## Task item
In the records that follow, find each line containing "Symmetry" and copy it.

Dataset entries:
══════
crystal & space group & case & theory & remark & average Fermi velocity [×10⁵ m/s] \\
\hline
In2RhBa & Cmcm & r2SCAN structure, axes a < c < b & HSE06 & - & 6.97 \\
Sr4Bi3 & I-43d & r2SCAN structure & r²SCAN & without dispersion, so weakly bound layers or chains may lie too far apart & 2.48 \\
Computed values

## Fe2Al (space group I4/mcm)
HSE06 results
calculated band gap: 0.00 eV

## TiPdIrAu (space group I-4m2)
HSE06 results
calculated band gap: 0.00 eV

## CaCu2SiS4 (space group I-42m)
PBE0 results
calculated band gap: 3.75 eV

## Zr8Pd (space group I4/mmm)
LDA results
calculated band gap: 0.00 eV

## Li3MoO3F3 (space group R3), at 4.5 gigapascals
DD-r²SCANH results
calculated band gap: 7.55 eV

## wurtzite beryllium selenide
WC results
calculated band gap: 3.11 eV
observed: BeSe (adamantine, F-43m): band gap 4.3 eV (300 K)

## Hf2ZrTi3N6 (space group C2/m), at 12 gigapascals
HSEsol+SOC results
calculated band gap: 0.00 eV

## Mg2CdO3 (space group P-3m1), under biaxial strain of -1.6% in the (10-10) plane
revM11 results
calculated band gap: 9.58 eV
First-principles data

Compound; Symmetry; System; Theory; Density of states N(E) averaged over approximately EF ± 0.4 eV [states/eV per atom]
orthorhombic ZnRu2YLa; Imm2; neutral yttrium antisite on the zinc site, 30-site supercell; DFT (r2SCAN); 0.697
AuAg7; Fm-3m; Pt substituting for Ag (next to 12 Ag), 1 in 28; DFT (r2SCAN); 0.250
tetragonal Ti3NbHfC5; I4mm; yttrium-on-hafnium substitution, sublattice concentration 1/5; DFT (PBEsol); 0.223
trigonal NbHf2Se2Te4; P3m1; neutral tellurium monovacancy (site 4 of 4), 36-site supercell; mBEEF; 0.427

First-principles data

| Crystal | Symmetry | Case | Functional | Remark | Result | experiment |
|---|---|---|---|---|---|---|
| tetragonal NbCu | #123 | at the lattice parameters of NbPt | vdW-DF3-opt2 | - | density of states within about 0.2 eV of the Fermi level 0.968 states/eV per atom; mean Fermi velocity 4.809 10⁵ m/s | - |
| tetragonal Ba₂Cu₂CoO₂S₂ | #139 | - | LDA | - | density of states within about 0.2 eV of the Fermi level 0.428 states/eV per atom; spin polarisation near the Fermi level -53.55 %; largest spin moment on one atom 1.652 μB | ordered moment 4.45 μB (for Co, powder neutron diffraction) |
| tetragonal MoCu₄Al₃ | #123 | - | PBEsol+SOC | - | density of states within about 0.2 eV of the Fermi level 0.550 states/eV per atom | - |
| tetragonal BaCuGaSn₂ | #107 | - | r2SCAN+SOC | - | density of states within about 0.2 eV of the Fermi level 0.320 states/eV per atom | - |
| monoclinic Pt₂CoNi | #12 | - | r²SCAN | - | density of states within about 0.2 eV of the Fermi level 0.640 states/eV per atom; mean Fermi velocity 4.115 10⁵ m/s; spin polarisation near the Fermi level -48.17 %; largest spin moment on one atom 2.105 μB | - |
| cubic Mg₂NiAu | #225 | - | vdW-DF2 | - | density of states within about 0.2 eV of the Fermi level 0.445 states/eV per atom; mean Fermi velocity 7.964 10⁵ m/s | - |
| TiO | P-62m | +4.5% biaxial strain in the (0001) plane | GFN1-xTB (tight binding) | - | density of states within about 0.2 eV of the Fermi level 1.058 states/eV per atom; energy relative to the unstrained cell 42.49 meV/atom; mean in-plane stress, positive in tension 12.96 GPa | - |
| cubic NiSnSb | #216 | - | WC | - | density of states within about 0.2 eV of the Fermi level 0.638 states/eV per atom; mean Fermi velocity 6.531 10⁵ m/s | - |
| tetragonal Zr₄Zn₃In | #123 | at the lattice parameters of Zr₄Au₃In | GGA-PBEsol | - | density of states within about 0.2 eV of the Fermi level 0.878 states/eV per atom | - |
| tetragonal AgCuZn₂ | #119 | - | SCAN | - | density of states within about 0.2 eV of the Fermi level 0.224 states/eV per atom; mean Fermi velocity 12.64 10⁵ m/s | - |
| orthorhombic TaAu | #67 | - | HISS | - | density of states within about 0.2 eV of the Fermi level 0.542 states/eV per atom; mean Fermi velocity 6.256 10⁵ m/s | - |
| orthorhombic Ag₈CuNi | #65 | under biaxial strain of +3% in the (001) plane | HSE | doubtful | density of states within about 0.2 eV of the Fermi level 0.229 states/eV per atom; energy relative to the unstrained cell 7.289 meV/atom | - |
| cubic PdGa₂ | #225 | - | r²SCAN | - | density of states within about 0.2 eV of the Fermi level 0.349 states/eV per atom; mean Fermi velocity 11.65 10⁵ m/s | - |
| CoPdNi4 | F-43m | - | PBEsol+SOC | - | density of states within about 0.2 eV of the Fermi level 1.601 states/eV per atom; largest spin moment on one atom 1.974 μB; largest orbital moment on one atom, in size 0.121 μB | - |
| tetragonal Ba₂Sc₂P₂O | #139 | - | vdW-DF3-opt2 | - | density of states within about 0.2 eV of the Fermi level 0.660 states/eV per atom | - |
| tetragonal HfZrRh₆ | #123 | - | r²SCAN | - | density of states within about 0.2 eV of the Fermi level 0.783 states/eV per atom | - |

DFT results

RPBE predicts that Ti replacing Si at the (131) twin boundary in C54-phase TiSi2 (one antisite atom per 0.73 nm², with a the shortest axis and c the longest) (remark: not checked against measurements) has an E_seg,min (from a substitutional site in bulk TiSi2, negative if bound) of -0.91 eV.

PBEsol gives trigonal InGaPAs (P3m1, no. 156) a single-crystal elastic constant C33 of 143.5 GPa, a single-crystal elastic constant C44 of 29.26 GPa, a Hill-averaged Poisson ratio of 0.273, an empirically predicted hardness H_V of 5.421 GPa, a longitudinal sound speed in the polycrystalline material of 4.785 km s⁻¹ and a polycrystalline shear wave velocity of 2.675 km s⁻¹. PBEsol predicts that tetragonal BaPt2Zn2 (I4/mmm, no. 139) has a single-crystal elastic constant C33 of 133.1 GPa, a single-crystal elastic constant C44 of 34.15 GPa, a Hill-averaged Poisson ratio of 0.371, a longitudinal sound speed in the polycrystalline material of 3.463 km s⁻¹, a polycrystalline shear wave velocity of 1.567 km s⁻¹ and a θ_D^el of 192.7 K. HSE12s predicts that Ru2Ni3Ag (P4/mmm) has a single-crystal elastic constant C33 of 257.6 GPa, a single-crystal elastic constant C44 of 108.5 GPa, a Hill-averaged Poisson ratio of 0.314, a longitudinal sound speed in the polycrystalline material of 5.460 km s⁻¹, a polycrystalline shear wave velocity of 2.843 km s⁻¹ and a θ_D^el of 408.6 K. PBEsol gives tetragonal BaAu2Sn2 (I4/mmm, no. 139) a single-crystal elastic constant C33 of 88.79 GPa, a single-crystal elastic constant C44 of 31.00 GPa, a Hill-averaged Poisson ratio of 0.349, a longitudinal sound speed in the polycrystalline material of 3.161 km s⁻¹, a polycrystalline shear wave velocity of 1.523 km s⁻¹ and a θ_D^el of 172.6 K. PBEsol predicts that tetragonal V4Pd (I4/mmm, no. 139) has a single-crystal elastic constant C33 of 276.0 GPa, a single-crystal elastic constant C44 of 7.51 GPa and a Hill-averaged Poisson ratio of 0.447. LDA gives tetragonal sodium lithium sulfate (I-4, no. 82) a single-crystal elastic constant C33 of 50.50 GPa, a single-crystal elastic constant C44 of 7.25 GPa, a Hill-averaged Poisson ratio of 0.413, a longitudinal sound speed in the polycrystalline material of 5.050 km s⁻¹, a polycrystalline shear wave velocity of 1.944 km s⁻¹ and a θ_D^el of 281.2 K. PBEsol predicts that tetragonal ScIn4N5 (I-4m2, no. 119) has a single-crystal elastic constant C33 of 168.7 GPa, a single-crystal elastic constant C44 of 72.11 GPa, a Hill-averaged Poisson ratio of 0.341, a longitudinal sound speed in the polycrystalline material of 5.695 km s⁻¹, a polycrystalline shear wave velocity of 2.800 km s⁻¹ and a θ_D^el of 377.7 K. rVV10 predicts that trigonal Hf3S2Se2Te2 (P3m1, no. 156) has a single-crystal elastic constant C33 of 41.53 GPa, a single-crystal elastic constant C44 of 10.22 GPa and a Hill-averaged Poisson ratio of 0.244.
══════
## Solution for this problem
Compound; Symmetry; System; Theory; Density of states N(E) averaged over approximately EF ± 0.4 eV [states/eV per atom]
| Crystal | Symmetry | Case | Functional | Remark | Result | experiment |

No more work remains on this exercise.